##### Passage to read

The minister said that throughput from October 22 to November 30 “shows how well marts and farmers adapted to sales” under the strict measures.

In response to a parliamentary question from Sinn Féin TD Matt Carthy, the minister said that during that period, cattle throughput was at 84% of the comparable period for 2019 (186,317 v 221,234), and sheep throughput was at 83% of the comparable period for 2019 (135,881 v 164,330).

In November, AgriLand reported that cattle throughput in marts from October 19 through to October 31 amounted to 88,000, which was 94% of the volume in the corresponding period in 2019.

“Protecting the agri-food sector and people in rural communities is my key priority,” Minister McConalogue said.

“Consequently, there should be no public access to sales rings, in line with Level 5 measures. Marts may conduct sales using online platforms or through a tender process. Buyers are permitted to view animals in marts before sale, socially distanced and by prior appointment with the relevant mart.

Marts must prevent the congregation of members of the public in the mart car park or at entry ways into mart buildings.

“My department will continue to monitor the situation, and to adapt measures applied to marts in line with public health guidelines.”

Securing peat for cattle bedding

Deputy Carthy also asked the minister if his attention has been drawn to the “difficulty beef farmers currently face in securing peat for cattle bedding”

The minister said that in relation to livestock bedding materials, he understands “that while straw volumes harvested in 2020 were lower than in some years, there was, nonetheless, a significant carryover of material from harvest 2019”.

“There is currently no indication of a shortage of straw for bedding,” he said.

I am, of course, aware that some livestock farmers often use composite bedding materials that incorporate peat. However, sustainable alternatives to peat such as sawdust are increasingly being used.

The minister noted that the Department of Agriculture, Food and the Marine is not involved in the regulation of peat extraction. It is a planning process under the remit of the Department of Housing, Local Government and Heritage and an Integrated Pollution Control (IPC) license process, under the remit of the Department of Communications, Climate Action and Environment.

##########

* **What the task requires**: Using the article on marts and cattle bedding, explain in one to three sentences why the Department of Agriculture, Food and the Marine is not involved in regulating peat extraction.

##### Entries shown

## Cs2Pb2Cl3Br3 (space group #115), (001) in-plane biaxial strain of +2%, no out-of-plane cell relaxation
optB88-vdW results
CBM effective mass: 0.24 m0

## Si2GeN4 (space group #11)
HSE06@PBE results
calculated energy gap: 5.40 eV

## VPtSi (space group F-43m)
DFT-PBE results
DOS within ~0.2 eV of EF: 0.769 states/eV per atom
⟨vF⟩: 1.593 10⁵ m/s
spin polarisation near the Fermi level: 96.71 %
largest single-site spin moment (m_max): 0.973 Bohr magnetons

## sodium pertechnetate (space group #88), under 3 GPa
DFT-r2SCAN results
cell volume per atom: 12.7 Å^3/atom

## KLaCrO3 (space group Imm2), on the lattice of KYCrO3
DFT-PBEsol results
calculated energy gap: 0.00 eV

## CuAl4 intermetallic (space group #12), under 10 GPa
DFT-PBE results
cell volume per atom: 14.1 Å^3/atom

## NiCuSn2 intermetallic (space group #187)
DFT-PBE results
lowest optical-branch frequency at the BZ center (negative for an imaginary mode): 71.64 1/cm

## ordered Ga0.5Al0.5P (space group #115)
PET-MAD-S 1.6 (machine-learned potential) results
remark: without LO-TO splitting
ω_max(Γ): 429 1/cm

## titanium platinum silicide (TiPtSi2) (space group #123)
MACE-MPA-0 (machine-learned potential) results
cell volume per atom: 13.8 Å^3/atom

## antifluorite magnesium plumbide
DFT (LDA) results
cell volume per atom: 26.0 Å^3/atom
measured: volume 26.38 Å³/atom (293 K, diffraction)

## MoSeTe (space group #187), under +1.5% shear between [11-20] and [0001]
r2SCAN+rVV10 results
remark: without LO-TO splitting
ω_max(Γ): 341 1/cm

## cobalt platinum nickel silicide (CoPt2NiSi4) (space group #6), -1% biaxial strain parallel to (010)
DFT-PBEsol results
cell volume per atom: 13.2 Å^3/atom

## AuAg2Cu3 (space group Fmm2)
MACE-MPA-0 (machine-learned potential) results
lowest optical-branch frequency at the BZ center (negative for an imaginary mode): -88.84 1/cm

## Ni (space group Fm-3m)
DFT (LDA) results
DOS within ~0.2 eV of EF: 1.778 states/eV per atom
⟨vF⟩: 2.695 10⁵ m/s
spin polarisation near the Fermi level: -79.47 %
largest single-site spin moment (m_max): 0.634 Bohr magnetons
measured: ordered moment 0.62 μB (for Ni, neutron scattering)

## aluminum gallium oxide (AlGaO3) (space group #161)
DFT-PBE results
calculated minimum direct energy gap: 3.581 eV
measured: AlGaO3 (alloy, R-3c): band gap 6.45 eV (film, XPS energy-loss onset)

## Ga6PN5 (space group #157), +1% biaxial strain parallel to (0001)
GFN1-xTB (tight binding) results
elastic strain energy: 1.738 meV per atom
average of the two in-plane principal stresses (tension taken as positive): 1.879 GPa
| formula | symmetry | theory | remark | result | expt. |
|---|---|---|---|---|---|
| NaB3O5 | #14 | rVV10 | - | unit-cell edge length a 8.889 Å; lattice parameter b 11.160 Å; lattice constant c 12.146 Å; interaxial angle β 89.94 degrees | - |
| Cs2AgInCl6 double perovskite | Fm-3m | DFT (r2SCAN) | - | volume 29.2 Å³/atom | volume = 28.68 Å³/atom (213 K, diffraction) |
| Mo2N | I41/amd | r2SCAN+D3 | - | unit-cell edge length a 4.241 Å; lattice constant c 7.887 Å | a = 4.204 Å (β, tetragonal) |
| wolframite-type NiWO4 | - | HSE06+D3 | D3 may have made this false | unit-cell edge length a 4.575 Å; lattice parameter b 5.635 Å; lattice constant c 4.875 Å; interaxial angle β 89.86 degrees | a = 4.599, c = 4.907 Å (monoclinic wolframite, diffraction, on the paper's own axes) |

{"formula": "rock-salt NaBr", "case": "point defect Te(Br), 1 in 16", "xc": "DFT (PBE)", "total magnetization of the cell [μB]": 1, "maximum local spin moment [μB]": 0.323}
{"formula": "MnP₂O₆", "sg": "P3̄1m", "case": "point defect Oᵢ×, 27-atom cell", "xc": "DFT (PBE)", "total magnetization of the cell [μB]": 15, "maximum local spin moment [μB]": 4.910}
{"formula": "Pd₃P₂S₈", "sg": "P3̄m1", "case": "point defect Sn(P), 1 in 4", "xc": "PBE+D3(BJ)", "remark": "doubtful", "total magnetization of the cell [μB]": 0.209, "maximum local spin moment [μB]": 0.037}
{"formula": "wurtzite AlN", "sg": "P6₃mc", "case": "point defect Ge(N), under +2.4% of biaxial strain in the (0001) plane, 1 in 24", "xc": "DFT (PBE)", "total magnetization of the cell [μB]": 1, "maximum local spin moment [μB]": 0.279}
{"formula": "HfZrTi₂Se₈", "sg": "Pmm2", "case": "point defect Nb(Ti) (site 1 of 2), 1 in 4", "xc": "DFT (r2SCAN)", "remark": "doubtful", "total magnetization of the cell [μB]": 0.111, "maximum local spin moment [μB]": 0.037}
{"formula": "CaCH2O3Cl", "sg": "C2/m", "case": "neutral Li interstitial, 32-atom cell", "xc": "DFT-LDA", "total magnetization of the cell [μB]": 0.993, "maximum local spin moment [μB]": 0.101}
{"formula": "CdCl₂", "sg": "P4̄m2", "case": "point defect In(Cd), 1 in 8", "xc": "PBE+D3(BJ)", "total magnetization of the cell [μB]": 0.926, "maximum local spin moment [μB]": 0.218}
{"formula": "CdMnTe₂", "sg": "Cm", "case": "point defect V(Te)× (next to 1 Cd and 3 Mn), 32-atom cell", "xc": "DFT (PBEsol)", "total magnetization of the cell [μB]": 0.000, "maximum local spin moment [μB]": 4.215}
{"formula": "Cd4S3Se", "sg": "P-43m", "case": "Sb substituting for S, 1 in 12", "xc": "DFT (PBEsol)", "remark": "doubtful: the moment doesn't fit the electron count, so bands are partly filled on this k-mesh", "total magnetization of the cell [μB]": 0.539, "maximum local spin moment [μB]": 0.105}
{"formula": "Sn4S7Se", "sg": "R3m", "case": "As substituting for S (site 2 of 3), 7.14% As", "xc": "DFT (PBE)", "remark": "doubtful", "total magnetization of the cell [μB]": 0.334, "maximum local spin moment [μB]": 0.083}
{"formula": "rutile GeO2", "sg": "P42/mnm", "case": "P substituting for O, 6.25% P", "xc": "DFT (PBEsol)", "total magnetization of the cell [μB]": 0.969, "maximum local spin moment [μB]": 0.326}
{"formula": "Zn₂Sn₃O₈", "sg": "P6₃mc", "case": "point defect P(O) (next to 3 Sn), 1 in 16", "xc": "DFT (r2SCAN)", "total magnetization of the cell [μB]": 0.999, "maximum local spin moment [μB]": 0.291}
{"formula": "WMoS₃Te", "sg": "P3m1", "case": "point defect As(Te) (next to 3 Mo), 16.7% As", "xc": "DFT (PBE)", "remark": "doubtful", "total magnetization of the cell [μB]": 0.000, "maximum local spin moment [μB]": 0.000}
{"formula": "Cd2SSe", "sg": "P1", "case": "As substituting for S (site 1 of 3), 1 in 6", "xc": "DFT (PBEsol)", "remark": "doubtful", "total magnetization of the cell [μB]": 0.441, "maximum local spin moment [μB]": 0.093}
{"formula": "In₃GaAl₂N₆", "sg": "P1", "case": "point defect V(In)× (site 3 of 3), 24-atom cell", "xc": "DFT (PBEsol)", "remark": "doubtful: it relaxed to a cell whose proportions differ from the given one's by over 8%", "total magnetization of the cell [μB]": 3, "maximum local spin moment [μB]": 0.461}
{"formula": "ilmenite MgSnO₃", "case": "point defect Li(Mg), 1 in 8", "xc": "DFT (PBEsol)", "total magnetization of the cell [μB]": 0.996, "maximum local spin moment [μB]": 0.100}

##########

* **Task answer**: Peat extraction is regulated through processes that belong to other departments. The planning process is under the remit of the Department of Housing, Local Government and Heritage, and the Integrated Pollution Control (IPC) license process is under the remit of the Department of Communications, Climate Action and Environment.